CS 2770: Homework 1 (Python Version)

Due: 2/9/2017, 11:59pm

In this homework assignment, you will use a deep network to perform image categorization. You will first use a pretrained network (trained on a different problem) to extract features. You will then use these features to train a SVM classifier which discriminates between 20 object categories. You will then train a network (with weights initialized from the same pre-trained network) and train it on this task. Finally, you will compare the performance of the pre-trained network to the network you trained on this problem.

You will use the Caffe package, a very popular deep learning framework for computer vision. Caffe is a C++ framework, but has both Python and Matlab interfaces. This page is for the Python interface. We have installed Caffe for you on the nietzsche.cs.pitt.edu server.

Training the CNN in this assignment may take a long time, and several of you will be using the limited computing resources at the same time, so be sure to start this assignment early.

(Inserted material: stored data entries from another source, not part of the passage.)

DFT results

Experiment gives Na2TiO3 (phase not stated) a density of 3.19 g/cm³. HSE06 predicts that monoclinic Na₂TiO₃ (space group No. 12) has a calculated minimum direct band gap of 4.82 eV and a D_calc of 3.53 g/cm3. HSE06 predicts that cubic ordered Cs₀.₅K₀.₅I (space group No. 225) has a calculated minimum direct band gap of 4.82 eV. HSE06 predicts that AlTeI (space group P21/c) has a calculated minimum direct band gap of 3.17 eV. HSE06 predicts that tetragonal Li₂FeGaTe₄ (space group No. 115) has a calculated minimum direct band gap of 1.47 eV. r2SCAN+rVV10 gives rhombohedral NaTl₂F₃ (space group No. 160) a calculated minimum direct band gap of 3.78 eV. HSE06 gives tetragonal PbBI₅ (space group No. 82) a calculated minimum direct band gap of 2.59 eV. r2SCAN+rVV10 gives monoclinic Cs₃BP₂ (space group No. 14) (no spin) a calculated minimum direct band gap of 2.12 eV. HSE06 gives orthorhombic Li₃AgS₂ (space group No. 72) a calculated minimum direct band gap of 3.13 eV.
First-principles data

We ran PBEsol on stannite-type Cu2ZnGeS4 and found that its onset of strong absorption (10 per μm) is 1.524 eV, its reflectance at 589 nm is 26.71 %, its refractive index at 589 nm is 2.964, its extinction coefficient at 589 nm is 0.681, its refractive index at 193 nm is 2.451 and its extinction coefficient at 193 nm is 1.944. In experiments on Cu2ZnGeS4 (phase not stated), the refractive index is 2.65 (at 886 nm, at photon energy 1.4 eV). When Yb4As2O in #139 is calculated with r²SCAN, the onset of strong absorption (10 per μm) is 2.378 eV, the reflectance at 589 nm is 27.25 %, the refractive index at 589 nm is 3.155, the extinction coefficient at 589 nm is 0.289, the refractive index at 193 nm is 1.695 and the extinction coefficient at 193 nm is 1.615. We ran LAK on alpha-TeO2 in P41212 (+3% biaxial strain in the (001) plane, other dimensions held) and found that its onset of strong absorption (10 per μm) is 3.865 eV, its reflectance at 589 nm is 15.26 %, its refractive index at 589 nm is 2.282, its extinction coefficient at 589 nm is 0.000, its refractive index at 193 nm is 1.828 and its extinction coefficient at 193 nm is 1.345. In experiments on unstrained TeO2 (P41212), the refractive index is 2.35. We ran LDA on CuAlS2 in #43 and found that its onset of strong absorption (10 per μm) is 2.954 eV, its reflectance at 589 nm is 25.23 %, its refractive index at 589 nm is 3.014, its extinction coefficient at 589 nm is 0.115, its refractive index at 193 nm is 2.918 and its extinction coefficient at 193 nm is 2.026. In experiments on CuAlS2 (chalcopyrite, I-42d), the refractive index is 2.4.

Calculated properties

optB86b-vdW predicts that a neutral palladium-on-platinum antisite defect (Pd<sub>Pt</sub>) (site 3 of 5) in PdPt<sub>14</sub>W in P4/mmm (32-site supercell) has a density of states N(E) averaged over approximately E<sub>F</sub> ± 0.4 eV of 1.233 states/eV per atom. PBEsol predicts that Pd6AlSn2 in P-62m has a density of states N(E) averaged over approximately E<sub>F</sub> ± 0.4 eV of 0.328 states/eV per atom. WC predicts that a neutral Ag vacancy (site 1 of 3) in Ag6Zn6Sn in C2/m (26-atom cell) has a density of states N(E) averaged over approximately E<sub>F</sub> ± 0.4 eV of 0.298 states/eV per atom. HSE06 predicts that In<sub>3</sub>Ag<sub>3</sub>Ni<sub>4</sub> in P-3m1 has a density of states N(E) averaged over approximately E<sub>F</sub> ± 0.4 eV of 0.386 states/eV per atom.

Computed values

[LAK on r²SCAN+rVV10 geometries] 2H-WS2 (space group P63/mmc) doped with 2.3×10²¹ cm⁻³ tantalum occupying 12.5% of the tungsten sites, bulk layered material, ordered neutral dopants, lattice constants fixed at pristine r2SCAN+rVV10 values, SOC neglected (remark: not checked against measurements): free-hole-to-acceptor ratio p/NA = 1
[HSE06 on r²SCAN geometries] crystalline GaAs (F-43m) containing 6.25 Be_Ga impurities per hundred Ga sites (1.4×10²¹ cm⁻³), regularly spaced neutral dopants, constrained to the pristine r2SCAN cell, no SO coupling (remark: not checked against measurements): free-hole-to-acceptor ratio p/NA = 1, calculated Eg (undoped host) = 1.300 eV
[r²SCAN on r²SCAN+rVV10 geometries] 2H-WSe2 (P63/mmc) with Nb on 12.5% of the W sites (2.0×10²¹ cm⁻³), bulk layered crystal, periodic array of neutral dopants, at the undoped r2SCAN+rVV10 lattice, no spin-orbit coupling (remark: not checked against measurements): free-hole-to-acceptor ratio p/NA = 1
[LAK on r²SCAN+rVV10 geometries] 2H-WS2 (P63/mmc) with P on 1.56% of the S sites (5.7×10²⁰ cm⁻³), bulk layered crystal, periodic array of neutral dopants, at the undoped r2SCAN+rVV10 lattice, no spin-orbit coupling (remark: not checked against measurements): free-hole-to-acceptor ratio p/NA = 1
[LAK on r²SCAN geometries] InAs:Si (F-43m, N_Si = 6.6×10²⁰ cm⁻³, 3.7% of As sites), neutral dopants in a periodic supercell, lattice constants fixed at the undoped r2SCAN+rVV10 values, without SOC (remark: not checked against measurements): free-hole-to-acceptor ratio p/NA = 1
[r²SCAN on r²SCAN+rVV10 geometries] 2H-MoSe2 (P63/mmc) with Nb on 12.5% of the Mo sites (2.0×10²¹ cm⁻³), bulk layered crystal, periodic array of neutral dopants, at the undoped r2SCAN+rVV10 lattice, no spin-orbit coupling (remark: not checked against measurements): free-hole-to-acceptor ratio p/NA = 1
[TASK on r²SCAN geometries] SiGe (F-43m) at a substitutional Tl doping level of 7.3×10²⁰ cm⁻³ (Ge-site dopant fraction x = 3.12%), ordered alloy supercell, periodic charge-neutral doping, pristine r2SCAN lattice constants, SOC not included (remark: not checked against measurements): free-hole-to-acceptor ratio p/NA = 1
[r2SCAN] crystalline GaAs (F-43m) containing 6.25 Zn_Ga impurities per hundred Ga sites (1.4×10²¹ cm⁻³), regularly spaced neutral dopants, constrained to the pristine r2SCAN cell, no SO coupling (remark: not checked against measurements): free-hole-to-acceptor ratio p/NA = 1
[LAK on r²SCAN geometries] Si3Ge (P-4m2) with B on 2.08% of the Ge sites (2.5×10²⁰ cm⁻³), ordered alloy, periodic array of neutral dopants, at the undoped r2SCAN lattice, no spin-orbit coupling (remark: not checked against measurements): free-hole-to-acceptor ratio p/NA = 1
[TASK on r²SCAN+rVV10 geometries] 2H-MoTe2 (space group P63/mmc) doped with 1.6×10²¹ cm⁻³ niobium occupying 12.5% of the molybdenum sites, bulk layered material, ordered neutral dopants, lattice constants fixed at pristine r2SCAN+rVV10 values, SOC neglected (remark: not checked against measurements): free-hole-to-acceptor ratio p/NA = 1
[TASK on r²SCAN geometries] InAs:Ge (F-43m, N_Ge = 6.6×10²⁰ cm⁻³, 3.7% of As sites), neutral dopants in a periodic supercell, lattice constants fixed at the undoped r2SCAN+rVV10 values, without SOC (remark: not checked against measurements): free-hole-to-acceptor ratio p/NA = 1
[r2SCAN] crystalline Si3Ge (P-4m2) with 2.5×10²⁰ cm⁻³ of Al impurities at 0.694% Si-site occupancy, ordered alloy, periodic array of neutral dopants, site beside 2 Si and 2 Ge, at the undoped r2SCAN lattice, site symmetry mm2, no spin-orbit coupling (remark: not checked against measurements; another form is close in energy, and other methods may prefer it): free-hole-to-acceptor ratio p/NA = 1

| compound | case | theory | remark | result |
|---|---|---|---|---|
| amorphous InGaZnO4 | Ga atom (bonded to 4 O at 1.83 to 1.86 Å) (the higher in coupling of 2 such), defect-free, quenched sample 1 | r2SCAN with semicore states | such values missed their lab check; a learned potential made the glass | C_Q(⁷¹Ga) 9.6 MHz |
| r-TiO₂ (rutile phase) | (111) film clamped to the lattice of MoO2, space group C2/c, the ideal rutile cell's axes a ≤ b, single domain at 0 K and fixed strain | r2SCAN+rVV10 with PBEsol's Born charges and ε∞ | this method missed its lab check; undoped rutile TiO2 comes out much too soft | effective dielectric constant perpendicular to the film plane over a ±1 MV/cm field range 106; P(1 MV/cm) − P(0) along the film normal 9.27 μC/cm²; out-of-plane energy storage density at 1 MV/cm 4.57 J/cm³ |
| bilayer of WSSe (Se-W-S from the bottom) on WSSe (S-W-Se from the bottom) in AbA BaB stacking | stacking order: bottom → top, anions: uppercase | LDA | not checked against measurements | vdW gap d_vdW (atomic plane to atomic plane) 3.087 angstrom; rigid-layer shear (C) mode frequency 19.6 cm⁻¹; layer-breathing phonon frequency with the layers treated as rigid 29.1 cm⁻¹ |
| gas-phase dissociative ionization e⁻ + SnMe2(OMe)2 → SnMe(OMe)2⁺ + CH3 + 2 e⁻ | - | r2SCAN-D4//ωB97X-D3(BJ) | not checked against measurements | thermochemical threshold Eth(0 K) 9.64 eV |
| reaction AlCpCl* → Al(Cp)* + Cl* on Al/Sc-terminated Al3Sc(111) | - | r2SCAN+rVV10//rev-vdW-DF2 | the same calculation in rev-vdW-DF2 missed its lab check | activation energy from the adsorbed reactant 0.15 eV |
| gaseous GeH2MeCl | name: chloro(methyl)germane | ωB97M-V//ωB97X-D3(BJ) | - | ΔE for cation relaxation from the neutral equilibrium structure -0.60 eV |
| Pbcn GeO₂ (100) slab model (α-PbO₂ prototype, 4 cation layers, no substrate) | indexed with a = 4.3 Å, b = 5.3 Å, c = 4.8 Å, no adsorbates | r2SCAN+rVV10 | not checked against measurements | eff. coordination no., cation layer 1 from the surface, avg. of both faces 4.8; eff. coordination no., cation layer 2 from the surface, avg. of both faces 5.9 |
| surface reaction Al(CH₃)ClI* → Al(CH₃)I* + Cl* on the Al-terminated γ-TiAl(110) surface | - | harmonic transition-state theory on optB88-vdW//rev-vdW-DF2 | the same calculation in rev-vdW-DF2 missed its lab check on barriers | 200 °C forward rate constant, log10(k/s⁻¹) 10.6; 300 °C forward rate constant, log10(k/s⁻¹) 11.0; 400 °C forward rate constant, log10(k/s⁻¹) 11.3; log10(k_rev/s⁻¹) at 300 °C, per site at unit coverages 12.2; base-10 logarithm of the reactive sticking coefficient at 300 °C 0.0 |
With HSE06//r2SCAN+rVV10, we obtain for the removal of one surface atom as H2O(g) on SiO2(101) (α-cristobalite, 4.9 single silanols per nm² as prepared) after adsorption of HF to a coverage of 0.6 per nm² (1.63 nm² cell) (remark: not checked against measurements; an upper bound) an energy required for removal at the least strongly held site found, any ligands being taken from the surface of 0.55 eV.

Computed values

Q: What does DFT (PBEsol) give for orthorhombic GaBNP (space group Pmc2_1, no. 26)?
A: The bulk modulus B0 is 166 GPa.

Q: What does DFT (PBEsol) give for Rb2Au6Se3S (space group Cm)?
A: The bulk modulus B0 is 15 GPa.

Q: What does DFT (PBEsol) give for CsKLiSb (space group R3m)?
A: The bulk modulus B0 is 8 GPa.

Q: What does Stillinger-Weber (force field) give for tetragonal Hg5Zn2Se7 (space group I-4m2, no. 119)?
A: The bulk modulus B0 is 55 GPa.

Q: What does SG4 give for hexagonal BaNiZn (space group P-6m2, no. 187)?
A: The bulk modulus B0 is 47 GPa.

Q: What does PET-MAD-S 1.6 (machine-learned potential) give for monoclinic SnSiGe5C (space group Pm, no. 6)?
A: The bulk modulus B0 is 74 GPa.

Task: estimate the hybrid DFT (HSE06) result for Ti2TaCu3 (space group Pmmm) (remark: doubtful: it relaxed to a cell whose proportions differ from the given one's by over 8%).
Answer: bulk modulus B0 144 GPa

Task: estimate the PET-OMAD-S (machine-learned potential) result for Cs3K3Br2ClI3 (space group Cm).
Answer: bulk modulus B0 12 GPa

Task: estimate the DFT (PBEsol) result for monoclinic ordered Ta1.5Nb0.5GaB (space group Cm, no. 8).
Answer: bulk modulus B0 180 GPa

Q: What does PET-OMAD-S (machine-learned potential) give for trigonal Ti3Ta2NbC6 (space group P-3m1, no. 164)?
A: The bulk modulus B0 is 257 GPa.

Task: estimate the rev-vdW-DF2 result for trigonal Mg2SeBr2 (space group P-3m1, no. 164).
Answer: bulk modulus B0 28 GPa

Q: What does DFT (r2SCAN) give for cubic CaCd2La (space group Fm-3m, no. 225)?
A: The bulk modulus B0 is 43 GPa.

Q: What does AM05 give for Ru2Ge (space group Immm)?
A: The bulk modulus B0 is 251 GPa.

Q: What does DFT (PBEsol) give for trigonal Rh2CoAl3 (space group P-3m1, no. 164)?
A: The bulk modulus B0 is 205 GPa.

Task: estimate the vdW-DF3-opt1 result for hexagonal NaCdP (space group P6_3/mmc, no. 194).
Answer: bulk modulus B0 36 GPa

Task: estimate the hybrid DFT (HSE06) result for tetragonal MoRu4Al3 (space group P4/mmm, no. 123).
Answer: bulk modulus B0 255 GPa

Q: What does DFT (PBEsol) give for Rb2SrSnPbSe4 (space group Cm)?
A: The bulk modulus B0 is 21 GPa.

Task: estimate the DFT (PBEsol) result for orthorhombic CaMg2S3 (space group Immm, no. 71).
Answer: bulk modulus B0 71 GPa

Q: What does DFT (PBEsol) give for orthorhombic In2GaBSb2As2 (space group Pmm2, no. 25)?
A: The bulk modulus B0 is 59 GPa.

Q: What does PET-MAD-S 1.6 (machine-learned potential) give for BaSr2Pb3Se6 (space group C2/m)?
A: The bulk modulus B0 is 45 GPa.

Task: estimate the PET-OMAD-S (machine-learned potential) result for rhombohedral LaInS2 (space group R3m, no. 160).
Answer: bulk modulus B0 41 GPa

Task: estimate the hybrid DFT (HSE06) result for tetragonal NbTi2AlB (space group P4/mmm, no. 123).
Answer: bulk modulus B0 158 GPa

Task: estimate the HISS result for SrAg2Ga (space group R-3m).
Answer: bulk modulus B0 42 GPa

Task: estimate the hybrid DFT (HSE06) result for trigonal KCu3SSe (space group P3m1, no. 156).
Answer: bulk modulus B0 15 GPa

Simulation summary

At the r2SCAN level, Ce2NiS4 in P2_1/m, monoclinic shows an energy of formation of -1.81 eV per atom.

According to r2SCAN+rVV10, Cs2TeS4 in C2/m has an energy of formation of -0.79 eV per atom.

According to r2SCAN+rVV10, LiCa2InCl6 in R3, rhombohedral has an energy of formation of -2.26 eV per atom.

At the r2SCAN level, SrCu2SbAs in P4/nmm, tetragonal shows an energy of formation of -0.55 eV per atom.

At the r2SCAN+rVV10 level, C12H18O2 in P-1 shows an energy of formation of -0.22 eV per atom.

At the r2SCAN level, Y6C2AsS3 in C2/m, monoclinic shows an energy of formation of -1.70 eV per atom.

According to r2SCAN+rVV10, K2HgNpS4 in P2/m, monoclinic has an energy of formation of -1.33 eV per atom.

According to r2SCAN, BiZr3F15 in P-1, triclinic has an energy of formation of -3.73 eV per atom.

At the r2SCAN level, Ba2In7Ga in P-4m2, tetragonal shows an energy of formation of -0.50 eV per atom.

At the r2SCAN level, Y8AsP4S3 in R-3m, rhombohedral shows an energy of formation of -2.08 eV per atom.

At the r2SCAN+rVV10 level, Cs3LuAs2S8 in P-1, triclinic shows an energy of formation of -1.08 eV per atom.

According to r2SCAN, Mg3PdGa in Pmmn has an energy of formation of -0.39 eV per atom.

At the r2SCAN level, CuZrS3 in P2_1/m, monoclinic shows an energy of formation of -1.11 eV per atom.

According to r2SCAN+U, KMgPuBr6 in P-31c, trigonal has an energy of formation of -1.90 eV per atom.

According to r2SCAN+rVV10, C15H8ClFO2 in P-1, triclinic has an energy of formation of -0.19 eV per atom.

According to r2SCAN, Y2CrTcSi2C in Cm, monoclinic has an energy of formation of -0.67 eV per atom.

DFT results

K3CeF6 (space group P21/c)
functional: r2SCAN+U
atomic volume: 19.6 Å³ per atom

Br2HTlV (space group Cmcm)
functional: HSE06
atomic volume: 25.6 Å³ per atom

B6TiZr2 (space group P6/mmm)
functional: r²SCAN
atomic volume: 9.8 Å³ per atom

Mo2PbS6Sn (space group P2)
functional: r2SCAN+rVV10
atomic volume: 21.3 Å³ per atom

GdAu2In7 (space group I4/mmm)
functional: r²SCAN
atomic volume: 24.1 Å³ per atom

Br7In3Se (space group P3m1)
functional: r2SCAN+rVV10
atomic volume: 29.7 Å³ per atom

FeNaO6Tc2 (space group R3)
functional: r2SCAN+U
atomic volume: 10.9 Å³ per atom

RbNa2FeO2 (space group I4/mmm)
functional: r²SCAN
atomic volume: 17.6 Å³ per atom

B4NaO8Sm (space group P2_12_12)
functional: r²SCAN
atomic volume: 11.2 Å³ per atom

BiCsRb2 (space group F-43m)
functional: r2SCAN+rVV10
atomic volume: 46.5 Å³ per atom

I2Se2Zr (space group C2/m)
functional: r2SCAN+rVV10
atomic volume: 32.6 Å³ per atom

CrFeMgO4 (space group Imma)
functional: r2SCAN+U
atomic volume: 10.6 Å³ per atom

At the derived from perturbation theory for the dielectric response (r2SCAN) level, RhTeCl (C2/m) shows a partial birefringence nγ − nβ of 0.178.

Part I: SSH Basics - Getting Connected to the Server and Transferring Files

  1. You will be connecting to the server via SSH. If you are using a Windows machine and haven't used SSH before, you will need to first download a SSH client such as PuTTY. You can download PuTTY from here. If you are using a Mac or Linux, you already have SSH installed.
  2. This server only allows incoming connections from computers in the CS department or via the VPN client. If you are connecting from off campus, you must first install the Pulse VPN client (see here for instructions) in order to connect to the server. Connect to the VPN before trying to ssh to the server.
  3. If you are on a Mac or Linux, open a terminal and type: ssh nietzsche.cs.pitt.edu and press enter to connect to the server. If you are on Windows, open PuTTY and for the host name, enter nietzsche.cs.pitt.edu and click Open to connect to the server. You will need to enter your departmental username and password when prompted by the server.
  4. Once you are logged in, you will be taken to your AFS home directory and will probably see a "public" and "private" directory (if you have not changed these yourself). Make sure to put any assignment files you are working on in the private directory (or another directory which no one except you can access).
  5. You can either write your Python assignment file on your own computer and transfer it to the server using scp (on Mac or Linux) or WinSCP (you'll need to download this on Windows) to run it on the server or directly write the Python assignment file on the server using a text editor such as vim. On Mac or Linux a scp command to copy a file you've written to the server might look like this (where my username is chris):
    scp file.py chris@nietzsche.cs.pitt.edu:/afs/cs.pitt.edu/usr0/chris/private/ 
    This command will copy the Python file from your computer to your AFS storage space. If you are on Windows and install WinSCP, you will be presented with a GUI interface where you can drag and drop files from your computer to your AFS space.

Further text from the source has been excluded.